Try it: Only the lines below starting at the one containing "r2SCAN meta-GGA run on pyrochlore" and ending at the one containing "r²SCAN and HSE06 run on Ta2CuSr3O9" belong in the answer, each copied exactly.

Records for this exercise:
Calculated properties

r2SCAN meta-GGA run on Ba2NbO(PO4)2F (space group P21) finished: high-frequency dielectric constant ε_∞ = 2.94, ionic dielectric constant ε_ion = 6.76, optical index n = 1.71, double refraction = 0.036, electronic zero-frequency reflectivity R(0) = 0.069, α_e = 21.6 Å³ per formula unit
HSE06 hybrid DFT run on ZnBaO2 (space group Pnma) finished: high-frequency dielectric constant ε_∞ = 3.70, optical index n = 1.92, double refraction = 0.070, electronic zero-frequency reflectivity R(0) = 0.100, α_e = 7.38 Å³ per formula unit
r²SCAN and HSE06 run on GdSO4Cl (space group P21/c) finished: high-frequency dielectric constant ε_∞ = 3.08, ionic dielectric constant ε_ion = 9.02, optical index n = 1.76, double refraction = 0.037, electronic zero-frequency reflectivity R(0) = 0.075, α_e = 10.0 Å³ per formula unit
r²SCAN+U and HSE06 run on Ni3Ti3Te2O16 (space group Cm) finished: high-frequency dielectric constant ε_∞ = 5.02, ionic dielectric constant ε_ion = 12.8, optical index n = 2.24, double refraction = 0.391, electronic zero-frequency reflectivity R(0) = 0.146, α_e = 37.6 Å³ per formula unit
HSE06 hybrid DFT run on spinel Y2CdS4 (space group Fd-3m) finished: high-frequency dielectric constant ε_∞ = 5.25, optical index n = 2.29, double refraction = 0.000, electronic zero-frequency reflectivity R(0) = 0.154, α_e = 24.6 Å³ per formula unit
r²SCAN and r²SCAN+rVV10 run on WZnO4 (space group C2/c) finished: high-frequency dielectric constant ε_∞ = 4.29, ionic dielectric constant ε_ion = 9.18, optical index n = 2.07, double refraction = 0.321, electronic zero-frequency reflectivity R(0) = 0.122, α_e = 8.82 Å³ per formula unit; vs observed: WZnO4 (P2/c): refractive index 2.19 (single crystal, at 633 nm)
HSE06 hybrid DFT run on Sr2HfS4 (space group Pbam) finished: high-frequency dielectric constant ε_∞ = 5.19, optical index n = 2.28, double refraction = 0.166, electronic zero-frequency reflectivity R(0) = 0.152, α_e = 24.0 Å³ per formula unit
r2SCAN meta-GGA run on pyrochlore Sn2Sm2O7 finished: high-frequency dielectric constant ε_∞ = 4.11, ionic dielectric constant ε_ion = 13.3, optical index n = 2.03, double refraction = 0.000, electronic zero-frequency reflectivity R(0) = 0.115, α_e = 17.7 Å³ per formula unit
r²SCAN and HSE06 run on Ta2CuSr3O9 (space group C2/m) (remark: has imaginary modes) finished: high-frequency dielectric constant ε_∞ = 4.12, optical index n = 2.03, double refraction = 0.028, electronic zero-frequency reflectivity R(0) = 0.115, α_e = 23.5 Å³ per formula unit, highest polar longitudinal optical phonon frequency = 874 cm⁻¹
HSE06 hybrid DFT run on LaSrPSe (space group R3m) finished: high-frequency dielectric constant ε_∞ = 7.07, optical index n = 2.66, double refraction = 0.165, electronic zero-frequency reflectivity R(0) = 0.206, α_e = 18.7 Å³ per formula unit
r²SCAN and r²SCAN+rVV10 run on WS2 (space group P-6m2) finished: high-frequency dielectric constant ε_∞ = 10.2, ionic dielectric constant ε_ion = 0.02, optical index n = 3.19, double refraction = 1.391, electronic zero-frequency reflectivity R(0) = 0.273, α_e = 10.1 Å³ per formula unit; vs observed: WS2 (3R, R3m): electronic permittivity 6.8 (along c, 77 K, derived from reflectance at 0.83 um, liquid-nitrogen temperature); WS2 (P63/mmc): size of the birefringence 1.31 (roughly, optically negative, for light of 1,550 nm, by spectroscopic ellipsometry, on exfoliated multilayer flakes); WS2 (layered, uniaxial, P63/mmc): refractive index 2.44 (at 1550 nm, along c, spectroscopic ellipsometry)
r²SCAN+rVV10 and HSE06 run on Ni(BrO4)2·6H2O (space group P-3) finished: high-frequency dielectric constant ε_∞ = 2.54, optical index n = 1.59, double refraction = 0.002, electronic zero-frequency reflectivity R(0) = 0.053, α_e = 21.1 Å³ per formula unit, highest polar longitudinal optical phonon frequency = 3675 cm⁻¹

non-crystalline InGaZnO₄ formed by cooling at 270 kelvin per picosecond, Zn atom (bonded to 4 O; 3.77 Å from the defect) at an O vacancy (charge 0; the missing O was bonded to 2 In and 1 Ga; nearest metals Ga at 1.1 Å, In at 2.0 Å, In at 3.0 Å, Zn at 3.2 Å and In at 3.6 Å) / DFT-r2SCAN (remark: such values missed their lab check; a learned potential made the glass; includes a lasting rearrangement of the glass) / ⁶⁷Zn quadrupole coupling C_Q (eQV_zz/h) -30.4 MHz / EFG tensor asymmetry 0.57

Completed exercise:
r2SCAN meta-GGA run on pyrochlore Sn2Sm2O7 finished: high-frequency dielectric constant ε_∞ = 4.11, ionic dielectric constant ε_ion = 13.3, optical index n = 2.03, double refraction = 0.000, electronic zero-frequency reflectivity R(0) = 0.115, α_e = 17.7 Å³ per formula unit
r²SCAN and HSE06 run on Ta2CuSr3O9 (space group C2/m) (remark: has imaginary modes) finished: high-frequency dielectric constant ε_∞ = 4.12, optical index n = 2.03, double refraction = 0.028, electronic zero-frequency reflectivity R(0) = 0.115, α_e = 23.5 Å³ per formula unit, highest polar longitudinal optical phonon frequency = 874 cm⁻¹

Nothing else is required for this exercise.